◆ Task brief: Starting with the first line and ending with the last, transcribe the data exactly.

--- START ---

formula, symmetry, case, method, remark, ω_max(Γ) [1/cm], measured
Na5YSe2S2, P21, -, PET-OMat-S (machine-learned potential), without LO-TO splitting, 301, -
YNbO4, P21, -, SevenNet-l3i5 (machine-learned potential), without LO-TO splitting, 726, "YNbO4 (M fergusonite (monoclinic), C2/c): highest zone-centre phonon = 832 cm⁻¹ (Raman-active modes only, Raman spectroscopy)"
AlInPAs, #160, -, DFT-LDA, without LO-TO splitting, 384, -
TaTiO4, #115, -, SevenNet-l3i5 (machine-learned potential), without LO-TO splitting, 625, -
trigonal tellurium, #152, -1% isotropic strain within the (0001) plane, GGA-PBE, without LO-TO splitting, 128, "unstrained Te (P3121): highest zone-centre phonon = 141.2 cm⁻¹ (powder, Raman)"
NbTiCSi, #160, -, PET-OMAD-S (machine-learned potential), without LO-TO splitting, 666, -
PtGe2, Cmce, -, DFT-LDA, without LO-TO splitting, 248, -
HfAl2BaO6, #123, -, PET-OMat-S (machine-learned potential), without LO-TO splitting, 858, -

Computed values

Calculations on Sc<sub>2</sub>BiO<sub>4</sub>Br (P4/mmm, No. 123) with PBEsol yield a volume of 18 Å³ per atom.

With LDA, we obtain for Sc<sub>3</sub>AlN<sub>4</sub> (Pmmm, No. 47) ((100) biaxial strain ε = +0.75% (a {110} plane of the underlying cubic structure)) a computed gap between filled and empty levels of 0.175 eV and a computed widest gap near the Fermi level of 0.202 eV.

{"compound": "Sc3Y2GaN6", "space_group": "R3", "method": "DFT (PBEsol)", "volume [Å³ per atom]": 14}
{"compound": "trigonal InGaSb2", "space_group": "P3m1", "system": "uniaxially strained by -2% along [11-20]", "method": "PET-OMAD-S (machine-learned potential)", "volume [Å³ per atom]": 31}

Formula & System & Method & Remark & Result \\
\hline
hydroxyl-covered monoclinic HfO2(-111) with OH densities of 2.3 nm⁻² (terminal) and 2.3 nm⁻² (bridging) & O atom (bonded to C, and to Hf of the surface; O-C 1.17 Å, O-surface Hf 2.52 Å; one of 2 alike) of intact adsorbed Mo(CO)6, coverage 0.76 per nm² & r²SCAN ΔSCF on r²SCAN+rVV10 geometries & its lab check passed, but had no case like this; a bond of the surface opens & core-level O 1s binding energy (from the vacuum level of the adsorbate-free surface, calibrated to one measured line) 538.21 eV; core-level O 1s binding-energy shift (relative to the substrate's own line) 3.00 eV; initial-state part of the O 1s shift (relative to the substrate's own line) 2.60 eV; final-state (screening) part of the O 1s shift (relative to the substrate's own line) 0.40 eV \\
α-cristobalite SiO2(101) with 4.9 single silanols per nm² & surface O atom (bonded to Si, and to Hf of the adsorbate; 0.4 Å below the adsorbate-free surface's top heavy atom) beside the adsorbed product of the step Hf-O-H* + Zr(NMe2)4 → Hf-O-Zr(NMe2)3* + HNMe2 (earlier: HfCl4 binds at O-H and loses Cl as HCl, then H2O replaces the grafted group's Cl with OH, releasing HCl (three times)), coverage 0.61 per nm² & PBEsol ΔSCF on r²SCAN+rVV10 geometries & its lab check passed, but had no case like this; the product may have lower forms & core-level O 1s binding energy (from the vacuum level of the adsorbate-free surface, calibrated to one measured line) 537.01 eV; core-level O 1s binding-energy shift (relative to the substrate's own line) -0.94 eV \\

--- END ---

◆ Solved exercise:
formula, symmetry, case, method, remark, ω_max(Γ) [1/cm], measured
Na5YSe2S2, P21, -, PET-OMat-S (machine-learned potential), without LO-TO splitting, 301, -
YNbO4, P21, -, SevenNet-l3i5 (machine-learned potential), without LO-TO splitting, 726, "YNbO4 (M fergusonite (monoclinic), C2/c): highest zone-centre phonon = 832 cm⁻¹ (Raman-active modes only, Raman spectroscopy)"
AlInPAs, #160, -, DFT-LDA, without LO-TO splitting, 384, -
TaTiO4, #115, -, SevenNet-l3i5 (machine-learned potential), without LO-TO splitting, 625, -
trigonal tellurium, #152, -1% isotropic strain within the (0001) plane, GGA-PBE, without LO-TO splitting, 128, "unstrained Te (P3121): highest zone-centre phonon = 141.2 cm⁻¹ (powder, Raman)"
NbTiCSi, #160, -, PET-OMAD-S (machine-learned potential), without LO-TO splitting, 666, -
PtGe2, Cmce, -, DFT-LDA, without LO-TO splitting, 248, -
HfAl2BaO6, #123, -, PET-OMat-S (machine-learned potential), without LO-TO splitting, 858, -

Computed values

Calculations on Sc<sub>2</sub>BiO<sub>4</sub>Br (P4/mmm, No. 123) with PBEsol yield a volume of 18 Å³ per atom.

With LDA, we obtain for Sc<sub>3</sub>AlN<sub>4</sub> (Pmmm, No. 47) ((100) biaxial strain ε = +0.75% (a {110} plane of the underlying cubic structure)) a computed gap between filled and empty levels of 0.175 eV and a computed widest gap near the Fermi level of 0.202 eV.

{"compound": "Sc3Y2GaN6", "space_group": "R3", "method": "DFT (PBEsol)", "volume [Å³ per atom]": 14}
{"compound": "trigonal InGaSb2", "space_group": "P3m1", "system": "uniaxially strained by -2% along [11-20]", "method": "PET-OMAD-S (machine-learned potential)", "volume [Å³ per atom]": 31}

Formula & System & Method & Remark & Result \\
\hline
hydroxyl-covered monoclinic HfO2(-111) with OH densities of 2.3 nm⁻² (terminal) and 2.3 nm⁻² (bridging) & O atom (bonded to C, and to Hf of the surface; O-C 1.17 Å, O-surface Hf 2.52 Å; one of 2 alike) of intact adsorbed Mo(CO)6, coverage 0.76 per nm² & r²SCAN ΔSCF on r²SCAN+rVV10 geometries & its lab check passed, but had no case like this; a bond of the surface opens & core-level O 1s binding energy (from the vacuum level of the adsorbate-free surface, calibrated to one measured line) 538.21 eV; core-level O 1s binding-energy shift (relative to the substrate's own line) 3.00 eV; initial-state part of the O 1s shift (relative to the substrate's own line) 2.60 eV; final-state (screening) part of the O 1s shift (relative to the substrate's own line) 0.40 eV \\
α-cristobalite SiO2(101) with 4.9 single silanols per nm² & surface O atom (bonded to Si, and to Hf of the adsorbate; 0.4 Å below the adsorbate-free surface's top heavy atom) beside the adsorbed product of the step Hf-O-H* + Zr(NMe2)4 → Hf-O-Zr(NMe2)3* + HNMe2 (earlier: HfCl4 binds at O-H and loses Cl as HCl, then H2O replaces the grafted group's Cl with OH, releasing HCl (three times)), coverage 0.61 per nm² & PBEsol ΔSCF on r²SCAN+rVV10 geometries & its lab check passed, but had no case like this; the product may have lower forms & core-level O 1s binding energy (from the vacuum level of the adsorbate-free surface, calibrated to one measured line) 537.01 eV; core-level O 1s binding-energy shift (relative to the substrate's own line) -0.94 eV \\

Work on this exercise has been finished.